S0596

ANOMALOUS DISPERSION APPLIED TO A TIN-MORDENITE POWDER SAMPLE AT THE ESRF. A. Frost Jensen*, Centre for Crystallographic Studies, Chemistry Department, University of Copenhagen, Denmark, P. Norby, Chemistry Department, Brookhaven National Laboratory, NY, USA, J.-L. Hodeau, Laboratoire de Cristallographie, CNRS, Grenoble, France, H. Graafsma, A. Kvick, Diffraction Group, ESRF, Grenoble, France, J.-E. Jørgensen, Chemistry Department, University of Aarhus, Denmark

Applications of anomalous dispersion in materials science crystallography is a rapidly developing field, which has benefitted tremendously from the increasing availability and quality of X-ray synchrotron sources in the past decade. At the European Synchrotron Radiation Facility (ESRF), we have at the Materials Science Beamline recorded powder diffractograms of the zeolitic ionic conductor, tin mordenite, at 47 incident photon energies in the range from 29.008 keV to 29.708 keV, bracketing the Sn K- absorption edge at 29.2 keV. The purpose of this study is to determine the Sn atomic positions and the Sn-Sn interatomic distances which cannot be revealed by traditional crystallographic techniques due to a disorder over several sites of the tin ions. (Knudsen, N., Krogh-Andersen, E., Krogh-Andersen, I. G., Norby, P., Skou, E. Solid St.
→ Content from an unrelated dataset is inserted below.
formula	space group	case	method	migration barrier [eV]
Zr2NiIr	Amm2	Ir vacancy diffusion, path: the easiest	ML-r2SCAN on a learned potential's paths	1.84
Ba2CoSbO6	C2/m	O vacancy diffusion, ion charge: -2, path: the easiest	ML-r2SCAN+U on a learned potential's paths	0.84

Ionics. 61, (1993), 153). The sample also contains grains of tinoxide, SnO2, which complicates the analysis, and eliminates a normal EXAFS analysis as a possibility to determine interatomic distances. In order to solve the problem we use the newly developed diffraction anomalous fine structure (DAFS) technique. (Pickering, I. J., Sansone, M., Marsch, J., George, G. N. J. Am. Chem. Soc. 115, (1993), 6302. Stragier, H., Cross, J. O., Rehr, J. J., Sorensen, L. B., Bouldin, C. E., Woicik, J. C. Phys. Rev. Lett. 69, (1992), 3064). This method in principle allows extraction of site-specific absorption spectra, so that despite crystallographic disorder and multiple phases, interatomic distances and valence states of the probe atoms can be determined reliably. We will present the first results of this work.